- **EXTRACT TO READ**
Prepare financially for investment opportunities

Nasty surprise from bad cash flow projections

There are plenty of property investment opportunities across the UK. With good research skills and the help of property experts, you’ll be able to pinpoint the best places to invest in property UK. However, unless you get your cash flow projections right, even the best investment opportunities could turn out to be investment nightmares.

It’s important to prepare financially for your property investment. Some property investment companies pay little heed to what happens after you’ve completed on an investment property. We understand that your property investment is a long-term commitment, and why cash flow is important to the buy-to-let investor.

If you don’t properly assess your cash flow by accounting for all eventualities, you could find yourself in the same situation to the one in which Amanda found herself – and it won’t be pretty.

When repairs put investment finances beyond repair

Amanda wanted to invest in property. The economy in the town where she lived was booming. There was a new railway station planned, and the new services would encourage growth in the commuter populations.

It would be her first property investment, and she wanted an easy-to-manage property. She didn’t want the hassle of maintaining gardens, fixing roofs, rendering and painting walls, or any other outside jobs that she’d heard take up so much time and cost so much money. An investment in an apartment sounded ideal.

- **REQUIRED WORK**
Using the text on financial preparation for property investment, explain in one or two sentences why an apartment sounded ideal to Amanda.

- **SUPPLIED DATA**

Calculated properties

At the r2SCAN+rVV10 with the gap of HSE06, with independent particles level, ScGdO3 (space group Pnma, #62) shows a k_film(193 nm) of 0.15 and a Re(ñ) of the film at 193 nm of 2.80.
According to r2SCAN meta-GGA, a (21-30)-oriented surface of Ni5Lu (space group P6/mmm, #191) has a surface energy per unit area of 2.27 J/m2.
According to r2SCAN meta-GGA, a (11-22)-oriented surface of epsilon-TiO has a surface energy per unit area of 1.82 J/m2.
According to r2SCAN meta-GGA, Ag2HgGeSe4 (space group I-42m) has a volume per atom of 26.6 Å³ per atom.
At the AMSET (on r2SCAN's bands) level, AuAlO2 (space group R-3m) shows an electron mobility in the photodiode of 114.4 cm2/V·s and a hole mobility in the photodiode of 194.6 cm2/V·s.
According to r2SCAN+rVV10, ZnPtCe (space group Pnma, #62) (remark: the magnetic order is undecided) has a largest atom-resolved magnetic moment of 0.86 μ_B, a saturation magnetic polarisation J_s of 0.19 T, a magnitude of the spin polarisation P at the Fermi energy of 55 % and an E(lowest non-FM order) − E(FM) of 0.0 meV per magnetic atom.
At the HSE06+D3 level, ZnHgS2 (space group R3m, #160) shows a formation energy of -0.57 eV/atom.
According to r2SCAN meta-GGA, a (312)-oriented surface of SnZnHf5Sb2 (space group Cmcm, #63) has a work function φ of 4.00 eV.
According to DFT (PBEsol), Th2AsN2 (space group P-3m1, #164) has an intrinsic resistivity at 300 K of 153.5 uOhm cm.
According to r2SCAN+U, Sr2MnGe2O7 (space group P-421m) has a volume per atom of 15.2 Å³ per atom.
According to HSE06 hybrid DFT, CuRb3Te2 (space group R-3c, #167) has a theoretical bandgap energy of 2.80 eV.
At the r2SCAN with the gap of HSE06, with independent particles level, HfCu2Na2S4 (space group C2/m, #12) (gap: HSE06, wavelength: 2000, height: 400) shows a largest principal refractive index at 2000 nm of 2.76.
According to HSE06 hybrid DFT, hexagonal ZnTe (space group P6_3mc, #186) has a minimum vertical separation between the two lowest conduction bands near the CBM (HSE06, up to 5 eV) of 0.06 eV and a larger of the electron and hole density-of-states effective masses (HSE06) of 0.452 mₑ.
At the DFT (PBEsol) level, half-Heusler NiTiSb shows a mass density of 7.49 g/cm^3, an energy relative to competing phases of 49 meV per atom and a Fermi-level density of states of 1.06 per eV per atom.
According to r2SCAN meta-GGA, Cr2BaO4 (space group Pmmn, #59) has a largest atom-resolved magnetic moment of 2.38 μ_B, a saturation magnetic polarisation J_s of 0.00 T and an E(lowest non-FM order) − E(FM) of -36 meV per magnetic atom.
According to r2SCAN+rVV10, ZrCu2Tl2Te4 (space group C222, #21) has an incompressibility of 33 GPa.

- **EXERCISE RESPONSE**
It would be her first property investment, and she wanted an easy-to-manage property. She didn't want the hassle of maintaining gardens, fixing roofs, rendering and painting walls, or any other outside jobs that she had heard take up so much time and cost so much money.